Tally the lines below that include the string "separately". Reply with the total only.

Records for this exercise
%%

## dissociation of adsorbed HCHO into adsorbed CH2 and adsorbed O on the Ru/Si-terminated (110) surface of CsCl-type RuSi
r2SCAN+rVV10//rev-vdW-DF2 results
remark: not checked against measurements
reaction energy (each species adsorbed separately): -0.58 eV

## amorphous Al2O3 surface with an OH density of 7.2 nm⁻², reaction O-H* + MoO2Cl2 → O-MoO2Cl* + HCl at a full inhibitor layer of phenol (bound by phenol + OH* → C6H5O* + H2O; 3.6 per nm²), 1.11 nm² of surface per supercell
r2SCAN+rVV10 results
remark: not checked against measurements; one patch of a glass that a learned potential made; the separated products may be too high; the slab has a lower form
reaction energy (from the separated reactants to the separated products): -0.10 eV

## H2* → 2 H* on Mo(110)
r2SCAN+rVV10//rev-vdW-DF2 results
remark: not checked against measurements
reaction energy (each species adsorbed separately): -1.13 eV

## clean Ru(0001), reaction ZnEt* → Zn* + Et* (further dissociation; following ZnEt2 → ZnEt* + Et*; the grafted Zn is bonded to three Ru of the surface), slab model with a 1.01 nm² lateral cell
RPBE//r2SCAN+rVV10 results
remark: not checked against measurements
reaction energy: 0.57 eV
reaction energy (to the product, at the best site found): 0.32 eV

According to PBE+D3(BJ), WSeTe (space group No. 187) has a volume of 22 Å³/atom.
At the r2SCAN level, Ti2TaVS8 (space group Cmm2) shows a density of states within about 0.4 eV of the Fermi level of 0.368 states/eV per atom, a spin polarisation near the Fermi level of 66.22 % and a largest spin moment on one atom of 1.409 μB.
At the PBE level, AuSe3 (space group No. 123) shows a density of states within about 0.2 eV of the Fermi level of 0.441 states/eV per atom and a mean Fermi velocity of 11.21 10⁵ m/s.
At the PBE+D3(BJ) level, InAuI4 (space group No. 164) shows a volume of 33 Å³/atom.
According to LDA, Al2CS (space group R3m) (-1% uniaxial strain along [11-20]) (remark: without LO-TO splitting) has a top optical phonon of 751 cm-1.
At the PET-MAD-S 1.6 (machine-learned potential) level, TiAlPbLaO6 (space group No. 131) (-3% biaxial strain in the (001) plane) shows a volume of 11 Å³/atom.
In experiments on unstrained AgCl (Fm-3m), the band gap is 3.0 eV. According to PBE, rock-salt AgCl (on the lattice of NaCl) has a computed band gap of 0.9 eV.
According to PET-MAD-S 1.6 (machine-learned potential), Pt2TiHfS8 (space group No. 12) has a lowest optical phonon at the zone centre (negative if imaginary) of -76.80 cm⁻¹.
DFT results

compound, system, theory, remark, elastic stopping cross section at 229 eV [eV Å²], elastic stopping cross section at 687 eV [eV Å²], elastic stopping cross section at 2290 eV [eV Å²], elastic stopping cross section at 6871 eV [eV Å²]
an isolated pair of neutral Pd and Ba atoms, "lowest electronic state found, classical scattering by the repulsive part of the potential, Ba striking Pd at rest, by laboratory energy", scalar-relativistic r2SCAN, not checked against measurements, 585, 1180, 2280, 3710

%%
%%

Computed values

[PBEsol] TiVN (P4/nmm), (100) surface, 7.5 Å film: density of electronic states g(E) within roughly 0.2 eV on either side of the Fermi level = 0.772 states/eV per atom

%%

Your solution
2